━━━━━ EXCERPT TO READ ━━━━━
# Laplace transform question

1. Jan 7, 2007

### cabellos

how do i go about solving the laplace transform of sint * cost ???

i know the answer becomes 1/(s^2 + 4) but what is the method?

thanks.

2. Jan 7, 2007

### murshid_islam

do you know that
$$\mathcal{L}\{f(t)*g(t)\} = \mathcal{L}\{f(t)\} \cdot \mathcal{L}\{g(t)\} = F(s) \cdot G(s)$$

and i think the answer comes out to be $$\frac{s}{{\left(s^2+1\right)}^2}$$

Last edited: Jan 7, 2007
3. Jan 7, 2007

### cabellos

yes i did know that but i didnt think it was as simple as that. From reading the certain rules we can apply to problems e.g the shift rule to solve L(sin2t * e^3t) do we HAVE to use the shift rule or can we seperate each part and solve then multiply them together?

4. Jan 7, 2007

### murshid_islam

i am sorry. do you mean convolution by the asterisk? or do you mean multiplication? what i said in my last post is only correct if the asterisk means convolution.

5. Jan 7, 2007

### cabellos

i meant multiplication

6. Jan 7, 2007

### HallsofIvy

Staff Emeritus
Then use the definition
$$\mathcal{L}(sin(x)cos(x)}= \int_0^{\infnty}e^{-st}sin(t)cos(t)dt$$
which can be done by integration by parts.
━━━━━
*TASK PROMPT*.
In the Laplace transform thread, what did cabellos say the asterisk was meant to stand for?
━━━━━ INFORMATION SUPPLIED ━━━━━
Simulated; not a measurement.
{"series": "AlN with 12 Sc on cation sites, in a cell of 48 formula units, stress-free", "what_changes": "the dopants' arrangement", "about": "These values are gathered from the members' own records, and the series may have further members that aren't given here. A pair of members is compared in the methods that have both. The methods disagree on it if two put it in opposite orders, each by more than any stated margin, and it's otherwise too close to tell if one is within that margin. Signs are counted likewise. A percentage is null where the mean size is within the margin. Agreement between methods doesn't show that they're right.", "quantities": [{"quantity": "the rock salt phase's energy over the wurtzite phase's, in meV per formula unit", "methods_and_checks": ["DFT, from structures that the learned potential PET-MAD proposed. Each semilocal functional has its own relaxations, and any other method is a single point on those of r²SCAN+rVV10. Rock salt's cations are always quasi-random. The nearest checks against measurements follow, for r²SCAN+rVV10. The dopant's share past which rock salt is lower than wurtzite, against where it first appears in films: 33% off on 4 values (mark 25%). This missed our marks. It's 49% against 35 to 40% in AlScN, 37% against 58% in ZnMgO, and 19% against 30% in AlCrN."], "members": [{"member": "in quasi-random arrangement 1", "r²SCAN+rVV10": 157.7, "r²SCAN": 202.4, "PBEsol": 74.5, "LDA": 53.4, "HSE06": 160.3}, {"member": "in quasi-random arrangement 2", "r²SCAN+rVV10": 167.7, "r²SCAN": 212.3, "PBEsol": 83.7, "LDA": 63.2, "HSE06": 169.8}, {"member": "in quasi-random arrangement 3", "r²SCAN+rVV10": 147.4, "r²SCAN": 192.1, "PBEsol": 66.5, "LDA": 45.6, "HSE06": 149.8}, {"member": "in quasi-random arrangement 4", "r²SCAN+rVV10": 153.4, "r²SCAN": 198.1, "PBEsol": 70.8, "LDA": 49.5, "HSE06": 156.0}, {"member": "filling adjacent basal planes in turn", "r²SCAN+rVV10": 90.4, "r²SCAN": 136.2, "PBEsol": 19.8, "LDA": -2.6, "HSE06": 92.2}, {"member": "confined to every second basal plane", "r²SCAN+rVV10": 122.8, "r²SCAN": 168.0, "PBEsol": 45.7, "LDA": 23.8, "HSE06": 125.5}, {"member": "filling whole columns along c", "r²SCAN+rVV10": 169.0, "r²SCAN": 213.7, "PBEsol": 84.3, "LDA": 63.4, "HSE06": 171.3}], "agreement": {"margin": 2.0, "all methods": {"on_each_member's_sign": {"agree": 6, "disagree": 1}, "on_each_pair's_order": {"agree": 20, "disagree": 0, "too_close_to_tell": 1}}, "r²SCAN against r²SCAN+rVV10": {"on_each_member's_sign": {"agree": 7, "disagree": 0}, "on_each_pair's_order": {"agree": 20, "disagree": 0, "too_close_to_tell": 1}, "mean_difference": 44.9, "mean_absolute_difference_as_percent_of_the_mean_size": 31.2, "mean_absolute_difference_in_changes_between_members_as_percent_of_their_mean_size": 1.4}, "PBEsol against r²SCAN+rVV10": {"on_each_member's_sign": {"agree": 7, "disagree": 0}, "on_each_pair's_order": {"agree": 20, "disagree": 0, "too_close_to_tell": 1}, "mean_difference": -80.4, "mean_absolute_difference_as_percent_of_the_mean_size": 55.8, "mean_absolute_difference_in_changes_between_members_as_percent_of_their_mean_size": 17.4}, "LDA against r²SCAN+rVV10": {"on_each_member's_sign": {"agree": 6, "disagree": 1}, "on_each_pair's_order": {"agree": 20, "disagree": 0, "too_close_to_tell": 1}, "mean_difference": -102.0, "mean_absolute_difference_as_percent_of_the_mean_size": 70.6, "mean_absolute_difference_in_changes_between_members_as_percent_of_their_mean_size": 15.3}, "HSE06 against r²SCAN+rVV10": {"on_each_member's_sign": {"agree": 7, "disagree": 0}, "on_each_pair's_order": {"agree": 20, "disagree": 0, "too_close_to_tell": 1}, "mean_difference": 2.36, "mean_absolute_difference_as_percent_of_the_mean_size": 1.6, "mean_absolute_difference_in_changes_between_members_as_percent_of_their_mean_size": 1.2}}}, {"quantity": "the wurtzite 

{"formula": "C", "crystal": "diamond", "space_group": "Fd-3m", "property": "how much a point defect lowers the lattice thermal conductivity", "of": {"defect": "Au on C's site", "site": "8a (0.125, 0.125, 0.125)", "charge": 0, "unpaired_electrons": 3, "guest's_distance_from_that_site_in_r²SCAN_Å": 0.0, "masses_amu": {"Au": 197.0, "C": 12.0}, "1e20_per_cm3_as_percent_of_the_atoms": 0.056}, "series": ["Defects on C's site in diamond, at a charge of 0, as scatterers of heat", "Au on C's site in diamond, at each charge, as a scatterer of heat", "Au on C's site in different crystals, at a charge of 0, as a scatterer of heat"], "method": {"programs": "VASP 6.6.1 for the forces, phono3py 4.13 for three-phonon scattering and the Boltzmann equation, FourPhonon 1.3 for four-phonon scattering, and our own scripts for isotope scattering (by Tamura's formula), relaxations, force constants and T-matrix", "steps": ["The defect's spin and starting structure were taken from a separate search of ours in VASP, among several structures. By that search's energies in r²SCAN, set against HSE06's band edges, this is its stable charge for Fermi levels from 1.85 to 3.63 eV above the valence-band top, in a gap of 5.3 eV.", "It was relaxed in r²SCAN in supercells of 64 and 216 sites, and from r²SCAN's structure in HSE06 and in PBEsol in 64, each at that method's own lattice constants, with its spin held. Since one k-point can distort a defect in the small supercell, r²SCAN relaxed it there with 4 symmetric ones, and the force that one alone then leaves was taken out of the other two methods' relaxations. Its distances and stretching constants are given for the large supercell in r²SCAN, and for the small one in the other two.", "In each of those, force constants were calculated for the guest and its first neighbours, and for any far-moved or spin-bearing atoms and their neighbours, by moves of ±0.02 Å, with symmetry used for equivalent atoms. HSE06 and PBEsol take the change from the small supercell to the large one from r²SCAN. Further out, to about 7 Å, the change in the force constants comes from the defect's strain and the pure crystal's third-order constants.", "Each phonon's rate of scattering is the T-matrix's, which holds to all orders for one defect in an endless crystal (after Mingo and others, 2010). It's averaged over the defect's orientations, multiplied by the concentration, and added to the phonon's other rates. Mass and bonds interfere, so their separate parts don't add up to the whole. For long waves the rate goes as the square of the frequency times the density of states. A resonance here is a peak at which the rate is at least five times that law's, and at least twice what the first Born approximation's trend would give. Only the highest peak is tested, and one whose rate is far below the most that a resonant mode can scatter isn't counted. That rule is rough. In a test on about 400 of the weaker peaks that pass it, nine in ten had a channel whose phase shift passes π/2, as a resonant mode's does. But so did most of those that fall just short, so where no clear resonance is found there may still be a resonant mode. A verdict at a band's edge can also depend on our grid of frequencies.", "The pure crystal was relaxed in each method, at 0 K and with no thermal expansion. HSE06's was relaxed in r²SCAN with the hybrid's change in the forces and stress added, as found in a supercell of 64 atoms.", "Its harmonic force constants come from moving each atom by ±0.02 Å, in r²SCAN in a supercell of 216 atoms. HSE06's and PBEsol's are those, plus the method's own difference from r²SCAN in 64 atoms. Each supercell has one k-point, away from Γ, and a cutoff of 420 eV.", "Its third- and fourth-order constants were fitted to the forces in small, randomly shaken supercells, in r²SCAN and in PBEsol. HSE06 has no fit of its own. It takes r²SCAN's, with the third order multiplied by 1.06, the ratio of the two methods' cubic forces in one shaken supercell.", "The conductivity is the lattice's alone, with three-phonon, four-phonon and natural isotope scattering, and is a mean over directions unless one is named. Relaxation times were summed over 29,791 wavevectors, with a correction of ours for the longer waves that this mesh misses. That takes the crystal's own rates to fall as the square of the frequency. Against a mesh four times as fine near Γ, in r²SCAN, it put pure Si's conductivity 3% too high, and a strong scatterer's there 8% too high at 1e20 per cm³ and 15 to 19% at 1e21. What the full solution of the Boltzmann equation adds to them was taken as a ratio from 9,261 wavevectors, and the tunnelling between branches was added."], "known_error": "This method missed our pass mark against measurements at 300 K. For 11 impurities that give few free carriers, r²SCAN's added thermal resistivity is typically off by a factor of 1.6, either way, where the mark was 1.5. The worst is off by 2.8, and the conductivity itself typically by 16%. Of 21 pairs of their samples that differ clearly, 16 are in the right order. A twelfth impurity gave no result. The change in the force constants is cut off beyond the nearest atoms, in every method alike. Against r²SCAN's own forces for a frozen sound wave, on ten dopants, that put the bonds' part of the scattering off by about 10% in the middle of the acoustic band, and by a typical factor of 1.5 (2.7 at worst) at the lowest frequencies tested, either way. Against published calculations of 12 defects, r²SCAN's added resistivity is within 35% for nine. For three shallow dopants it's about two to five times smaller than theirs, which we haven't explained."}, "results": {"r²SCAN": {"mean_conductivity_at_300_K_W_per_m_K": {"pure": 2340, "1e17 per cm³": 2310, "1e18 per cm³": 2160, "1e19 per cm³": 1460, "1e20 per cm³": 452, "1e21 per cm³": 85.3}, "defects_per_cm3_that_lower_it_by": {"a tenth": 1.4e+18, "half": 1.8e+19}, "with_1e20_defects_per_cm3": {"fall_at_300_K_percent": 81, "added_thermal_resistivity_at_300_K_m_K_per_kW": 1.8, "conductivity_at_300_K_with_part_of_the_scattering_W_per_m_K": {"the change of mass alone": 491, "the change of the bonds alone": 867}, "other_conductivities_W_per_m_K":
━━━━━
*PROBLEM SOLUTION*.
Multiplication.